One other lesson is suggested by the happy issues of Satan’s malign interference in the history of Israel as understood by the chronicler. The inauguration of the new altar was a direct breach of the Levitical law, and involved the superseding of the altar and tabernacle that had hitherto been the only legitimate sanctuary for the worship of Jehovah. Thus the new order had its origin in the violation of existing ordinances and the neglect of an ancient sanctuary. Its early history constituted a declaration of the transient character of sanctuaries and systems of ritual. God would not eternally limit Himself to any building, or His grace to the observance of any forms of external ritual. Long before the chronicler’s time Jeremiah had proclaimed this lesson in the ears of Judah: "Go ye now unto My place which was in Shiloh, where I caused My name to dwell at the first, and see what I did to it for the wickedness of My people Israel I will do unto the house which is called by My name, wherein ye trust, and unto the place which I gave to you and your fathers, as I have done to Shiloh I wilt make this house like Shiloh, and will make this city a curse to all the nations of the earth." {Jeremiah 7:12-14} In the Tabernacle all things were made according to the pattern that was showed to Moses in the mount; for the Temple David was made to understand the pattern of all things "in writing from the hand of Jehovah." {1 Chronicles 28:19} If the Tabernacle could be set aside for the Temple, the Temple might in its turn give place to the universal Church. If God allowed David in his great need to ignore the one legitimate altar of the Tabernacle and to sacrifice without its officials, the faithful Israelite might be encouraged to believe that in extreme emergency Jehovah would accept his offering without regard to place or priest.

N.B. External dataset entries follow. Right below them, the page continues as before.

First-principles data

When the (0001) surface of Ti4Al3 in No. 176 (9.0 Å thick layer) is calculated with HSE06, the work function is 4.37 eV.

We ran LDA on the (0001) surface of TaIr3 in R-3m (11.1 Å film) and found that its work function is 5.19 eV.

When a (010)-oriented film of Cu3GeO4 (~11 Å thick, indexed on the ordered crystal's axes, outermost O replaced by S) is calculated with HSE06 (remark: doubtful), the work function is 5.67 eV.

We ran r2SCAN on a (11-20) film of LaRhGe (about 8 Å thick (on the ordered crystal's own axes), with Si for the outermost Ge) and found that its work function is 3.79 eV.

When the (11-20) surface of Mg4IrPdIn2 in No. 187 (9.2 Å thick layer) is calculated with HSE06, the work function is 4.03 eV.

When the (101) surface of CrSi in P4/nmm (10.3 Å film) is calculated with r2SCAN, the work function is 4.83 eV. Measurements on CrSi (P213) find a work function of 3.47 eV (298 K).

We ran PBEsol on the (11-20) surface of Ru2Ir2CuAl3 in R-3m (10.5 Å film) and found that its work function is 4.95 eV.

We ran PBEsol on the (10-10) surface of Y2RuFe3 in No. 194 (8.7 Å thick layer) and found that its work function is 2.99 eV.

When the (0 0 1) surface of Hf2Pt3 in No. 139 (14.6 Å thick layer) is calculated with PBEsol, the work function is 5.15 eV.

When the (1 0 0) surface of uranium dibismuthide in No. 129 (8.8 Å thick layer) is calculated with PBEsol (remark: not the ground state), the work function is 4.44 eV.

When the (110) surface of NbRu5Si4 in P4/mmm (8.2 Å film) is calculated with PBEsol, the work function is 4.87 eV.

We ran HSE06 on the (1 1 0) surface of RhNi4Al5 in No. 123 (4.1 Å thick layer) and found that its work function is 4.76 eV.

Simulation summary

* In$_6$AlPSb$_6$ (space group Imm2): HSE06 hybrid DFT calculated bandgap 0.27 eV
* PdNi2InSb (space group P3m1), +1% biaxial strain in the (0001) plane: r2SCAN meta-GGA calculated bandgap 0.00 eV
* K$_2$UO$_4$ (space group I4/mmm), +3% biaxial strain in the (100) plane: DSH calculated bandgap 6.23 eV
* In$_2$O$_3$ (space group Cmc2$_1$), +3% biaxial strain in the (001) plane, other dimensions held: HSE06 hybrid DFT calculated bandgap 2.42 eV [measured: unstrained In2O3 (Ia-3): band gap = 2.6 eV]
Calculated properties

When IrNi (R-3m, No. 166) is calculated with r2SCAN, the magnitude of the spin contribution to the nickel magnetic moment in the presence of SOC is 0.84 Bohr magnetons, the magnitude of the spin contribution to the iridium magnetic moment in the presence of SOC is 0.37 Bohr magnetons and the net spin magnetic moment including spin–orbit interaction is 1.16 μB per formula unit.
We ran r2SCAN on Cm(OH)2Cl (P21/m) and found that its size of the spin moment μS per curium atom with spin-orbit interaction included is 6.31 Bohr magnetons.
When Rb3Y3PuSe8 (R-3m) is calculated with r²SCAN+rVV10, the magnitude of the spin contribution to the plutonium magnetic moment in the presence of SOC is 3.98 Bohr magnetons and the net spin magnetic moment including spin–orbit interaction is 3.88 μB per formula unit.
We ran r²SCAN+U on FeLi2TeO6 (P1, No. 1) and found that its magnitude of the spin contribution to the iron magnetic moment in the presence of SOC is 3.45 Bohr magnetons.
We ran r2SCAN on Sr3Np2PuN6 (C2/m) and found that its magnitude of the spin contribution to the neptunium magnetic moment in the presence of SOC is 2.39 Bohr magnetons, its magnitude of the spin contribution to the plutonium magnetic moment in the presence of SOC is 3.76 Bohr magnetons, its magnitude of the spin contribution to the nitrogen magnetic moment in the presence of SOC is 0.15 Bohr magnetons and its net spin magnetic moment including spin–orbit interaction is 9.58 μB per formula unit.
When Cr5Te4Se4 (C2/m, No. 12) is calculated with r2SCAN, the magnitude of the spin contribution to the tellurium magnetic moment in the presence of SOC is 0.22 Bohr magnetons, the magnitude of the spin contribution to the selenium magnetic moment in the presence of SOC is 0.17 Bohr magnetons and the net spin magnetic moment including spin–orbit interaction is 14.41 μB per formula unit.
When Mn4NbHf (P-3m1, No. 164) is calculated with r2SCAN, the magnitude of the spin contribution to the hafnium magnetic moment in the presence of SOC is 0.17 Bohr magnetons.
We ran r2SCAN on PuNi2Cs2S4 (C2/m, No. 12) and found that its magnitude of the spin contribution to the nickel magnetic moment in the presence of SOC is 1.07 Bohr magnetons, its magnitude of the spin contribution to the plutonium magnetic moment in the presence of SOC is 4.34 Bohr magnetons, its magnitude of the spin contribution to the sulfur magnetic moment in the presence of SOC is 0.13 Bohr magnetons and its net spin magnetic moment including spin–orbit interaction is 1.86 μB per formula unit.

r²SCAN+rVV10 predicts that In2S3 (R3m) (no spin) has a volume of 23.9 Å³ per atom. In the lab, In2S3 (R-3c) shows a volume of 21.83 Å³/atom (diffraction).
r²SCAN+U gives WRuO4 (P-42_1m) an enthalpy of formation of -1.70 eV atom⁻¹.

First-principles data

* Ruddlesden-Popper Sr2TiO4 in I4/mmm, Sc substituting for Sr, 1 in 10: PBEsol (remark: doubtful) net spin magnetic moment per cell 0.111 μ_B, largest local magnetic moment (spin contribution) 0.017 μ_B
* lithium cadmium gallium sulfide LiCd2GaS4 in I-42m, neutral vacant gallium site, 32-atom simulation cell: LAK net spin magnetic moment per cell 3 μ_B, largest local magnetic moment (spin contribution) 0.412 μ_B
* beta-cristobalite O2Si in I-42d, iridium dopant on a silicon site, 6.25% Ir-doped: Hartree-Fock net spin magnetic moment per cell 3 μ_B, largest local magnetic moment (spin contribution) 1.871 μ_B
* lithium niobite (LiNbO2), nickel dopant on a niobium site, 1/8 substitution: RS-DDH (remark: doubtful: the moment doesn't fit the electron count, so bands are partly filled on this k-mesh) net spin magnetic moment per cell 1.5 μ_B, largest local magnetic moment (spin contribution) 1.049 μ_B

1. C15 Ni₂La: DFT-r2SCAN interband part of Im ε(ω) at a photon energy of 0.5 eV 37, interband part of Im ε(ω) at a photon energy of 0.75 eV 69, interband part of Im ε(ω) at a photon energy of 1 eV 57, interband part of Im ε(ω) at a photon energy of 1.25 eV 47, interband part of Im ε(ω) at a photon energy of 1.5 eV 29, interband part of Im ε(ω) at a photon energy of 2 eV 25
2. rhombohedral Ni₂YCa [R3m, No. 160]: r²SCAN+rVV10 interband part of Im ε(ω) at a photon energy of 3 eV 8.2, interband part of Im ε(ω) at a photon energy of 5 eV 3.5
3. monoclinic Ga₃Pd₂La₂ [C2/m, No. 12]: DFT-r2SCAN interband part of Im ε(ω) at a photon energy of 0.5 eV 80, interband part of Im ε(ω) at a photon energy of 0.75 eV 55, interband part of Im ε(ω) at a photon energy of 1 eV 43, interband part of Im ε(ω) at a photon energy of 1.25 eV 34, interband part of Im ε(ω) at a photon energy of 1.5 eV 29, interband part of Im ε(ω) at a photon energy of 2 eV 19
4. rhombohedral Ga₄Pd₂IrBa [R-3m, No. 166]: DFT-r2SCAN interband part of Im ε(ω) at a photon energy of 0.5 eV 19, interband part of Im ε(ω) at a photon energy of 0.75 eV 22, interband part of Im ε(ω) at a photon energy of 1 eV 24, interband part of Im ε(ω) at a photon energy of 1.25 eV 23, interband part of Im ε(ω) at a photon energy of 1.5 eV 18, interband part of Im ε(ω) at a photon energy of 2 eV 13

The principles here involved are of very wide application. Every ecclesiastical system was at first a new departure. Even if its highest claims be admitted, they simply assert that within historic times God set aside some other system previously enjoying the sanction of His authority, and substituted for it a more excellent way. The Temple succeeded the Tabernacle; the synagogue appropriated in a sense part of the authority of the Temple; the Church superseded both synagogue and Temple. God’s action in authorizing each new departure warrants the expectation that He may yet sanction new ecclesiastical systems; the authority which is sufficient to establish is also adequate to supersede. When the Anglican Church broke away from the unity of Western Christendom by denying the supremacy of the Pope and refusing to recognize the orders of other Protestant Churches, she set an example of dissidence that was naturally followed by the Presbyterians and Independents. The revolt of the Reformers against the theology of their day in a measure justifies those who have repudiated the dogmatic systems of the Reformed Churches. In these and in other ways to claim freedom from authority, even in order to set up a new authority of one’s own, involves in principle at least the concession to others of a similar liberty of revolt against one’s self.